Published: 2025-08-06 07:11:36+00:00

AI Summary

This paper introduces the first benchmark for multilingual speech deepfake source tracing, evaluating models' ability to identify the source model used to generate deepfake speech across different languages and speakers. The benchmark uses a new dataset and protocols to comprehensively assess model generalization in mono- and cross-lingual scenarios.

Abstract

Recent progress in generative AI has made it increasingly easy to create natural-sounding deepfake speech from just a few seconds of audio. While these tools support helpful applications, they also raise serious concerns by making it possible to generate convincing fake speech in many languages.
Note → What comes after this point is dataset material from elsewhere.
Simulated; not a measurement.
{"reaction": "Zn(NiPr2)2 → ZnH(NiPr2) + iPrN=CMe2", "what": "β-Hydride elimination from NiPr2 in bis(diisopropylamido)zinc, in the gas", "ligands": {"NiPr2": "diisopropylamido"}, "about": "Each species is calculated as one uncharged molecule in vacuum, in its lowest form found, whatever its form in a real solid, liquid or vapour. Molecules are chosen to fill series, and some have never been made.", "series": ["β-Hydride elimination from NiPr2 in M(NiPr2)2, in the gas", "β-Hydride elimination from X in ZnX2, in the gas", "β-Hydride elimination from NiPr2 in Zn(NiPr2)Z, in the gas"], "method": {"program": "The DFT code, in Gaussian basis sets, with all electrons and scalar relativity (X2C).", "structures": "Shapes, conformers and spins were searched with the learned potential OrbMol-v2. The lowest few of each spin were then relaxed in PBE0-D3(BJ), which also gave the harmonic vibrations. That used x2c-TZVPPall on C and H, and the energies' basis on other atoms.", "energies": "Single points on those structures, each with a search for lower electronic states, in x2c-TZVPPall (quadruple zeta from K on) with added diffuse functions, and with no counterpoise correction. Open shells are unrestricted, and so is a singlet where that lowers it. Each species has the spin that is lowest in ωB97M-V, which is the main method. ωB97M(2) is a double hybrid.", "CCSD(T)": "On restricted Hartree–Fock orbitals, in x2c-TZVPPall, plus MP2's change on going to x2c-QZVPPall with added diffuse functions. Hf to Hg instead have cc-pwCVTZ-PP and cc-pwCVQZ-PP, with core potentials. The valence is correlated, with any shells just under it, and the rest is frozen. It isn't extrapolated to a complete basis.", "thermal_terms": "An ideal gas at 1 bar, of rigid rotors with PBE0-D3(BJ)'s unscaled harmonic vibrations. The entropy of modes under about 100 cm⁻¹ is damped by Grimme's formula. Only one conformer counts, so entropies and free energies of floppy molecules are rough. All the methods share these terms, and the spin–orbit shift.", "charges_and_bond_orders": "Intrinsic charges and spin populations come from the DFT code's own form of intrinsic atomic orbitals, and bond orders are Wiberg–Mayer indices in similar orbitals.", "spin_orbit_coupling": "Only degenerate radicals' first-order lowering is counted, from their PBE0 orbitals, or for a free atom from the DFT code's built-in PBE atom."}, "check_against_measurements": "This kind of step is unchecked, as the check had no such case. On 16 measured enthalpies of reductive elimination (of H2, CH4, SiH4 or a halogen, mostly from groups 13 and 14), ωB97M-V is off by a mean of 11 kJ/mol (3.7%), and passes the marks that were set beforehand.", "check_of_the_search": "Of 139 random reactions that were searched again, with 2.5 times the effort and other random starts, 0 of 263 species and 2 of 32 saddles came out over 4 kJ/mol lower. The largest fall in a barrier was 41 kJ/mol (13%). The reaction enthalpies moved by a mean of 0.1 kJ/mol (0.04%). That leaves out 1 whose repeat hadn't ended.", "products_less_reactants": {"enthalpy_at_298_K_kJ_per_mol": {"ωB97M-V": 86.8, "PBE0-D3(BJ)": 93.3, "r²SCAN-D4": 87.3, "ωB97M(2)": 92.4, "CCSD(T)": 99.9}, "agreement": "The 5 values agree on its sign. They span 13 kJ/mol, or 15% of ωB97M-V's.", "its_parts_kJ_per_mol": {"ωB97M-V electronic energy": 103.3, "spin–orbit shift": 0.0, "PBE0-D3(BJ) zero-point energy": -17.1, "heating to 298 K": 0.6}, "PBE0-D3(BJ)_entropy_at_298_K_J_per_mol_K": 202, "ωB97M-V_Gibbs_energy_at_1_bar_kJ_per_mol": {"298 K": 27, "500 K": -17, "700 K": -61}, "D3(BJ)_dispersion's_part_of_PBE0's_value_kJ_per_mol": 21.9}, "barrier": {"path": "One step, in the reactant's spin, in which a hydrogen moves from the ligand's β carbon to the centre, through a four-membered ring. No other mechanism was searched, and one may be faster.", "search": "It's the lowest found in 48 tries with the learned potential OrbMol-v2, refined in PBE0-D3(BJ). Only the potential's own saddle, which lies close by, was followed downhill to both sides.", "check_against_measurements": "This reaction counts as unchecked, as the check had too few cases like it. A check on 9 measured activation energies (of β-hydride elimination from alkyls of B, Al and Ga, and of the decay of SiH4, Si2H6 and GeH4) missed its marks, as only 5 gave a saddle in PBE0. With ωB97M-V added for such saddles, 9 of the same cases give one, and ωB97M-V is off by a mean of 10 kJ/mol (6.3%), and most on Si2H6, whose saddle lies under its products. Its changes between like molecules are 83% off, and too few are clear for a verdict.", "from_the_separate_reactants_to_the_saddle_without_tunnelling": {"enthalpy_at_298_K_kJ_per_mol": {"ωB97M-V": 168.2, "PBE0-D3(BJ)": 166.2, "r²SCAN-D4": 156.8, "ωB97M(2)": 171.4, "CCSD(T)": 166.9}, "agreement": "The 5 values agree on its sign. They span 15 kJ/mol, or 9% of ωB97M-V's.", "its_parts_kJ_per_mol": {"ωB97M-V electronic energy": 184.3, "spin–orbit shift": 0.0, "PBE0-D3(BJ) zero-point energy": -14.6, "heating to 298 K": -1.5}, "PBE0-D3(BJ)_entropy_at_298_K_J_per_mol_K": -8, "ωB97M-V_Gibbs_energy_at_1_bar_kJ_per_mol": {"298 K": 170, "500 K": 170, "700 K": 170}, "D3(BJ)_dispersion's_part_of_PBE0's_value_kJ_per_mol": -4.8}, "saddle_in_PBE0-D3(BJ)": {"imaginary_wavenumber_cm⁻¹": 695, "breaking": [{"bond": "C–H", "length_Å": 1.618, "order": 0.41}, {"bond": "Zn–N", "length_Å": 2.03, "order": 0.2}], "forming": [{"bond": "Zn–H", "length_Å": 1.696, "order": 0.17}], "moving_hydrogen's_intrinsic_charge_e": -0.37, "centre's_intrinsic_charge_e": 1.41, "atoms_Å": "Zn 0.000 0.000 0.000; C 3.026 1.424 1.594; C 2.796 0.565 0.352; C 2.588 1.443 -0.869; N 1.701 -0.366 0.528; C 2.055 -1.595 1.212; C 0.894 -2.139 2.025; C 2.579 -2.654 0.245; H 3.150 0.800 2.481; H 3.917 2.051 1.494; H 2.162 2.074 1.758; H 3.712 -0.019 0.176; H 2.484 0.834 -1.770; H 3.424 2.131 -1.008; H 1.680 2.045 -0.758; H 2.865 -1.367 1.922; H 0.581 -1.415 2.781; H 0.032 -2.348 1.383; H 1.165 -3.069 2.528; H 2.953 -3.536 0.772; H 1.779 -2.972 -0.429; H 3.392 -2.254 -0.366; C -2.958 0.929 -1.522; C -2.163 0.354 -0.378; C -2.576 0.904 0.968; N -1.767 -0.939 -0.345; C -1.786 -1.715 -1.582; C -1.756 -3.187 -1.212; C -0.634 -1.385 -2.529; H -3.064 2.006 -1.409; H -3.955 0.478 -1.493; H -2.517 0.717 -2.493; H -0.887 1.330 -0.567; H -2.542 1.993 0.988; H -1.950 0.503 1.767; H -3.600 0.569 1.160; H -2.727 -1.523 -2.113; H -1.812 -3.816 -2.103; H -2.589 -3.432 -0.554; H -0.830 -3.425 -0.684; H 0.325 -1.650 -2.071; H -0.600 -0.324 -2.791; H -0.719 -1.950 -3.459"}}, "rates": {"method": "Transition-state theory for this one path, with no tunnelling or recrossing. It's capped where the step or its reverse would outrun the collisions of hard spheres 5 Å across. It's the forward rate alone, in the high-pressure limit, so a small molecule at a reactor's pressure can be far slower, and a surface far faster. The rates aren't checked against measurements, and an error of 10 kJ/mol changes one 8-fold at 300 °C. The methods share their entropies, whose error can be tenfold too, and isn't in the spread.", "200 °C": {"log10_of_the_rate_per_s": {"ωB97M-V": -5.8, "PBE0-D3(BJ)": -5.6, "r²SCAN-D4": -4.6, "ωB97M(2)": -6.2, "CCSD(T)": -5.7}, "spread_across_methods_in_powers_of_ten": 1.6, "in_ωB97M-V": {"set_by": "the saddle", "ΔH_kJ_per_mol": 168, "log10_of_the_prefactor_of_exp(−ΔH/RT)_per_s": 12.7}}, "300 °C": {"log10_of_the_rate_per_s": {"ωB97M-V": -2.4, "PBE0-D3(BJ)": -2.3, "r²SCAN-D4": -1.4, "ωB97M(2)": -2.7, "CCSD(T)": -2.3}, "spread_across_methods_in_powers_of_ten": 1.3, "in_ωB97M-V": {"set_by": "the saddle", "ΔH_kJ_per_mol": 168, "log10_of_the_prefactor_of_exp(−ΔH/RT)_per_s": 12.9}}, "400 °C": {"log10_of_the_rate_per_s": {"ωB97M-V": 0.0, "PBE0-D3(BJ)": 0.1, "r²SCAN-D4": 0.8, "ωB97M(2)": -0.3, "CCSD(T)": 0.1}, "spread_across_methods_in_powers_of_ten": 1.1, "in_ωB97M-V": {"set_by": "the saddle", "ΔH_kJ_per_mol": 168, "log10_of_the_prefactor_of_exp(−ΔH/RT)_per_s": 13.0}}}, "species": [{"species": "Zn(NiPr2)2", "name": "bis(diisopropylamido)zinc", "formula": "C12H28N2Zn", "spin": "singlet", "starts_relaxed": {"by the learned potential": 48, "by DFT, until clearly higher": 2}, "in_PBE0-D3(BJ)": {"bonds_to_the_centre": [{"ligand": "NiPr2", "count": 2, "distances_Å": {"Zn–N": 1.804}, "bond_order": 0.53, "relaxed_force_constant_N_per_m": 340, "ligand's_intrinsic_charge_e": -0.66}], "angles_degrees": {"N–Zn–N": [180]}, "centre's_charge_e": {"intrinsic": 1.33, "Bader": 1.06}, "dipole_moment_D": 0.0, "highest_filled_level_eV": -5.57, "orbital_gap_eV": 5.34, "zero_point_energy_kJ_per_mol": 1017.9, "entropy_at_298_K_J_per_mol_K": 616, "strongest_harmonic_infrared_bands_[cm⁻¹,km/mol]": [[1220, 176], [1246, 126], [3017, 119], [3109, 167], [3124, 270]], "atoms_Å": "Zn 0.000 0.000 0.000; C 2.849 1.762 1.703; C 2.691 0.620 0.702; C 2.657 1.166 -0.714; N 1.513 -0.180 0.965; C 1.624 -1.131 2.049; C 0.248 -1.511 2.566; C 2.398 -2.383 1.644; H 2.840 1.393 2.730; H 3.788 2.300 1.550; H 2.023 2.469 1.593; H 3.583 -0.020 0.781; H 2.611 0.356 -1.445; H 3.537 1.775 -0.927; H 1.779 1.809 -0.857; H 2.165 -0.660 2.884; H -0.293 -0.631 2.923; H -0.345 -1.980 1.771; H 0.314 -2.231 3.383; H 2.554 -3.050 2.495; H 1.845 -2.927 0.874; H 3.377 -2.129 1.236; C -3.723 0.498 0.090; C -2.535 1.144 -0.620; C -1.952 2.252 0.238; N -1.513 0.180 -0.966; C -1.778 -0.633 -2.133; C -0.955 -1.907 -2.093; C -1.518 0.122 -3.435; H -4.526 1.219 0.263; H -3.404 0.096 1.055; H -4.134 -0.326 -0.496; H -2.912 1.612 -1.542; H -2.712 2.985 0.512; H -1.145 2.769 -0.286; H -1.550 1.842 1.173; H -2.838 -0.932 -2.127; H -1.140 -2.530 -2.970; H -1.182 -2.492 -1.199; H 0.117 -1.672 -2.087; H -0.454 0.360 -3.519; H -2.074 1.060 -3.467; H -1.811 -0.470 -4.306"}}, {"species": "ZnH(NiPr2)", "name": "(diisopropylamido)hydridozinc", "formula": "C6H15NZn", "spin": "singlet", "starts_relaxed": {"by the learned potential": 40, "by DFT, until clearly higher": 3}, "in_PBE0-D3(BJ)": {"bonds_to_the_centre": [{"ligand": "H", "count": 1, "distances_Å": {"Zn–H": 1.506}, "bond_order": 0.63, "relaxed_force_constant_N_per_m": 235, "ligand's_intrinsic_charge_e": -0.47}, {"ligand": "NiPr2", "count": 1, "distances_Å": {"Zn–N": 1.816}, "bond_order": 0.45, "relaxed_force_constant_N_per_m": 330, "ligand's_intrinsic_charge_e": -0.7}], "angles_degrees": {"H–Zn–N": [180]}, "centre's_charge_e": {"intrinsic": 1.17, "Bader": 0.87}, "dipole_moment_D": 0.88, "highest_filled_level_eV": -5.72, "orbital_gap_eV": 5.52, "zero_point_energy_kJ_per_mol": 526.2, "entropy_at_298_K_J_per_mol_K": 431, "strongest_harmonic_infrared_bands_[cm⁻¹,km/mol]": [[1222, 102], [2005, 138], [2970, 65], [3112, 59], [3126, 128]], "atoms_Å": "Zn 0.000 0.000 0.000; H -0.836 -1.098 -0.604; C 0.613 2.563 -1.320; C 1.115 2.627 0.111; C 0.359 3.708 0.881; N 1.008 1.323 0.729; C 1.746 1.127 1.957; C 3.253 1.028 1.730; C 1.246 -0.119 2.665; H -0.445 2.271 -1.342; H 0.683 3.534 -1.813; H 1.187 1.840 -1.906; H 2.173 2.929 0.069; H 0.510 4.692 0.429; H 0.689 3.767 1.919; H -0.711 3.486 0.880; H 1.568 1.977 2.634; H 3.482 0.148 1.123; H 3.790 0.945 2.678; H 3.639 1.905 1.208; H 1.405 -1.006 2.038; H 1.785 -0.292 3.598; H 0.181 -0.040 2.895"}}, {"species": "iPrN=CMe2", "name": "N-isopropyl-2-propanimine", "formula": "C6H13N", "smiles": "CC(C)=NC(C)C", "spin": "singlet"}], "run_times": ["search over shapes, conformers and spins, with the learned potential OrbMol-v2, 3 runs (20 to 43 atoms): 51 to 587 s each on 4 vCPUs (AMD EPYC).", "PBE0-D3(BJ) relaxations and vibrations, in the DFT code (43 atoms): 1,058 s on 16 vCPUs (AMD EPYC).", "single points in four functionals, with PBE0's charges and bond orders, in the DFT code, 2 runs (43 atoms): 369 to 397 s each on 16 vCPUs (AMD EPYC).", "PBE0-D3(BJ) relaxations and vibrations, in the DFT code, 2 runs (20 to 23 atoms): 37 to 365 s each on 8 vCPUs (AMD EPYC).", "single points in four functionals, with PBE0's charges and bond orders, in the DFT code, 2 runs (20 to 23 atoms): 65 to 203 s each on 8 vCPUs (AMD EPYC).", "CCSD(T) in a triple-zeta basis, and MP2 in a quadruple-zeta one, in the DFT code, 2 runs (43 atoms): 188 to 194 s each on one H200.", "CCSD(T) in a triple-zeta basis, and MP2 in a quadruple-zeta one, in the DFT code (23 atoms): 591 s on 32 vCPUs (AMD EPYC).", "CCSD(T) in a triple-zeta basis, and MP2 in a quadruple-zeta one, in the DFT code (20 atoms): 142 s on 16 vCPUs (AMD EPYC).", "search for the saddle point, with the learned potential OrbMol-v2 (43 atoms): 2,120 s on 4 vCPUs (AMD EPYC).", "PBE0-D3(BJ) saddle search and vibrations, in the DFT code (43 atoms): 457 s on 16 vCPUs (AMD EPYC)."]}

Current research has largely focused on detecting fake speech, but little attention has been given to tracing the source models used to generate it. This paper introduces the first benchmark for multilingual speech deepfake source tracing, covering both mono- and cross-lingual scenarios. We comparatively investigate DSP- and SSL-based modeling; examine how SSL representations fine-tuned on different languages impact cross-lingual generalization performance; and evaluate generalization to unseen languages and speakers. Our findings offer the first comprehensive insights into the challenges of identifying speech generation models when training and inference languages differ. The dataset, protocol and code are available at https://github.com/xuanxixi/Multilingual-Source-Tracing.


Key findings
SSL models fine-tuned on specific languages showed the best monolingual performance. LFCC features combined with ECAPA-TDNN backends demonstrated superior cross-lingual generalization. Cross-lingual performance was better within the same language family, but significant variations existed across language pairs.
Approach
The authors compare DSP- and SSL-based models for source tracing. They evaluate performance across mono- and cross-lingual scenarios, including unseen languages and speakers using various experimental protocols. Metrics used include Macro-F1.
Datasets
MCL-MLAAD (a refined version of the MLAAD dataset), containing synthetic speech in six languages (English, German, French, Italian, Polish, Russian) generated by four TTS architectures, with noise perturbations added.
Model(s)
DSP-based models: LFCC-ResNet18, LFCC-AASIST, LFCC-ECAPA-TDNN. SSL-based models: wav2vec2.0 Large LV-60, XLS-R-300M, and six language-specific fine-tuned variants of XLS-R.
Author countries
Finland, Hong Kong SAR, Australia, Singapore